Supreme favourite Melon can get festival layers off to fruitful start
It would be untrue to say that there has been a clamour for my thoughts on the Cheltenham Festival but it’s not my fault if people don’t know what’s good for them. All I can do is offer advice and be prepared for readers to be ungrateful.
At about 1.30pm next Tuesday the starter’s flag will fall, the Cheltenham crowd will roar and the Sky Bet Supreme Novices’ Hurdle will get the whole crazy ball rolling. The opening skirmish is important. It sets the tone for the battles ahead and if you’re already feeling depressed by the time the Arkle Chase arrives it’s going to be a long week and perhaps a short life. Luckily for you, I’ve got some jolly good advice, particularly on the fruit front.
Which two fruits are anagrams of each other? The answer is lemon and melon but as Lemon isn’t running in the Supreme Novices’ Hurdle while Melon is, we’ll concentrate on that.
Melon, currently favourite, will carry the hopes of countless punters and the fears of many bookmakers. There are strong positives and strong negatives regarding Melon’s chance and as you are probably too idle to work them out for yourself, I’ll do it for you.
An attractively bred €100,000 yearling, as a three-year-old Melon ran four times on the Flat in France. On his second outing he finished second to Launched, who later won two listed races, then Melon won a small race at Moulins. His form was encouraging but not, as Lord Peter Wimsey would have said, “Top Hole.”

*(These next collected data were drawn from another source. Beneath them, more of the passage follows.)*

## Bi₂MgSe₄ in R-3m, F on the Se site, Wyckoff 6c, x = 0, y = 0, z = 0.3, in the chemical potential limit that most favors the defect
r2SCAN+rVV10 with HSE06 band edges results
remark: further charges may be stable
formation energy with Fermi level at valence band top (charge +1): 0.97 eV
formation energy with Fermi level at valence band top (charge -1): 2.73 eV
formation energy with Fermi level at valence band top (charge -2): 4.38 eV
formation energy with Fermi level at valence band top (charge -3): 5.28 eV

DFT results

HISS run on baddeleyite-type HfO₂, Na_Hf defect, net magnetization 1 μB (q = -2), 0 μB (q = -3) (remark: one charge is never the lowest (negative U); the host also self-traps holes; such barriers missed their lab check, and real ones can be far lower) finished: Marcus barrier for hole capture in charge state -3 = 0.01 eV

{"formula": "In2S2Se", "sg": "R-3m, #166", "case": "2D form, 2 layers thick", "xc": "HSE06+D3", "remark": "doubtful: the cells may differ in a second way, such as a distortion that only some of them made, so their differences needn't come from the stated change", "E_vac − E_VBM [eV]": 6.88}
{"formula": "BaCdOS(11-20) surface", "sg": "P63mc, #186", "case": "6.3 Å thick", "xc": "HSE06 hybrid DFT", "E_vac − E_VBM [eV]": 5.28}
{"formula": "AlGa4N3P2(100) surface", "sg": "C2, #5", "case": "7.7 Å thick", "xc": "HISS", "remark": "doubtful: the cells may differ in a second way, such as a distortion that only some of them made, so their differences needn't come from the stated change", "E_vac − E_VBM [eV]": 6.29}
{"formula": "calcium magnesium tungstate (Ca2MgWO6)", "sg": "P21/c, #14", "case": "(010)-oriented surface, 11.1 Å thick", "xc": "GAM", "E_vac − E_VBM [eV]": 5.51}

Computed values

compound & symmetry & case & functional & remark & volume [Å³/atom] & measured \\
\hline
post-perovskite calcium stannate & - & - & r2SCAN & - & 12.2 & CaSnO3 (Pm-3m): volume 10.97 Å³/atom (diffraction) \\
Ti4AlGaO2 & P-3m1, No. 164 & superlattice with a 2 + 2 repeat & r2SCAN & - & 12.7 & - \\
Sc2HfTl & P4/mmm, No. 123 & - & PET-OMat-S (machine-learned potential) & - & 23.3 & - \\
BaSrSe4Te2 & P-4, No. 81 & superlattice with a 1 + 1 repeat & HSE06 & - & 28.8 & - \\
Gd2SbO2 & I4/mmm, No. 139 & - & HSE06 & - & 20.3 & - \\
LaCuSi & P63/mmc, No. 194 & - & PBEsol & - & 20.7 & volume 21.41 Å³/atom (diffraction) \\
Cs2CeI5Br & Cm & - & MACE-MPA-0+D3(BJ) (machine-learned potential) & - & 44.9 & - \\
YLuLa6O2 & Pmma, No. 51 & superlattice with a 2 + 2 repeat & SevenNet-l3i5 (machine-learned potential) & - & 27.8 & - \\
3R-NbSe2 & R3m & - & rev-vdW-DF2 & - & 22.4 & volume 21.62 Å³/atom (diffraction) \\
BaSrAg4Al2 & Amm2 & 1 + 1 superlattice & r2SCAN & - & 25.1 & - \\
Sc6Ru4FeCo & Pmma, No. 51 & superlattice with a 2 + 2 repeat & PBEsol & - & 15.6 & - \\
Li2AgAuP4 & P1, No. 1 & superlattice with a 2 + 2 repeat & PBEsol & - & 17.1 & - \\
Rb2Al2AsP & P2/c, No. 13 & superlattice with a 2 + 2 repeat & r2SCAN & - & 26.9 & - \\
SrMg2Sn2 & I4/mmm, No. 139 & - & PET-OMat-S (machine-learned potential) & - & 28.8 & - \\
YLuAg2Te4 & P-3m1, No. 164 & superlattice with a 2 + 2 repeat & PET-OMat-S (machine-learned potential) & - & 28.6 & - \\
TaCuNiPd & Pmm2 & 2 + 2 superlattice & r2SCAN & - & 13.5 & - \\
TaNbIr6 & P-6m2, No. 187 & superlattice with a 1 + 1 repeat & mBEEF & - & 14.3 & - \\
Ag2SnP2 & P-3m1, No. 164 & - & PBEsol & - & 19.1 & - \\
MgGeSbAs & I212121 & 1 + 1 superlattice & PET-MAD-S 1.6 (machine-learned potential) & - & 27.9 & - \\
LaRu2AsSi & I4mm, No. 107 & - & r2SCAN & - & 18.2 & - \\
Cs6TeSe5 & P31m & - & r2SCAN & - & 46.7 & - \\
cesium manganese bromide & P63/mmc, No. 194 & - & PBEsol & not the ground state & 31.5 & volume 32.76 Å³/atom (diffraction) \\
Mg5Cd5Y2 & Pmmm, No. 47 & superlattice with a 1 + 1 repeat & PET-OMat-S (machine-learned potential) & - & 23.5 & - \\
GeZrO3 & R3m & - & r2SCAN & - & 14.4 & - \\
Ti4Sn2CP & P-6m2 & 2 + 2 superlattice & PET-OMat-S (machine-learned potential) & - & 16.5 & - \\
W2RhAg & P4/mmm & - & r2SCAN & - & 15.4 & - \\
LiBSe2 & I-42d, No. 122 & - & r2SCAN & - & 17.7 & - \\
ditungsten carbide & Pbcn, No. 60 & - & r2SCAN & - & 12.5 & - \\
Ti6ZnSn & P4/mmm, No. 123 & superlattice with a 2 + 2 repeat & PBEsol & - & 16.4 & - \\
Ta2WTi & P4/mmm & - & HSE06 & - & 17.3 & - \\
CoIr2PdGe4 & Pm & - & PBEsol & - & 14.9 & - \\
Pd2NiPtSi2 & P-4m2, No. 115 & superlattice with a 1 + 1 repeat & HSE06 & - & 13.6 & - \\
Calculated properties

Calculations on a (001)-oriented SrTiO3/CaZrO3 perovskite superlattice (repeating sequence of 1 then 1 cation planes, unstressed cell) with HSE06 on r2SCAN+rVV10 geometries (remark: not checked against measurements) yield a relative energy ΔE referenced to 0.5 perovskite SrTiO3 and 0.5 perovskite CaZrO3 of 133.0 meV per formula unit.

Melon didn’t race as a four-year-old but when, at the end of January, he finally appeared in a maiden hurdle at Leopardstown he started at 9-4 on and won impressively by 10 lengths.
Whatever the opposite of a mug is, that is what trainer Willie Mullins is. As Mullins clearly thinks highly of Melon it’s safe to assume that Melon deserves to be thought highly of. The manner of his success is another positive. Melon moved nicely and for a debutant his jumping was notably confident and slick. The small mistakes he made at the fourth hurdle and at the last can be forgiven.
Yet there are also negatives. Most of the 13 runners at Leopardstown were also rans before they started. Broken Soul, the runner-up and second favourite, went on to be comfortably beaten when odds-on at Navan. The six-year-old has one bumper win to show from 10 tries.
Then there is the going. Melon moved smoothly on ground that was officially good at Leopardstown and in France didn’t race on going worse than good to soft. Soft ground, which is still a possibility, is unlikely to suit him.
The race will be a more intense, competitive, hectic contest than Melon has experienced before. Lack of experience is another negative. The last eight winners of the Supreme Novices’ Hurdle had all run either four or five times over hurdles and in stronger races.
At Melon’s current odds of 4-1, he is a horse to lay.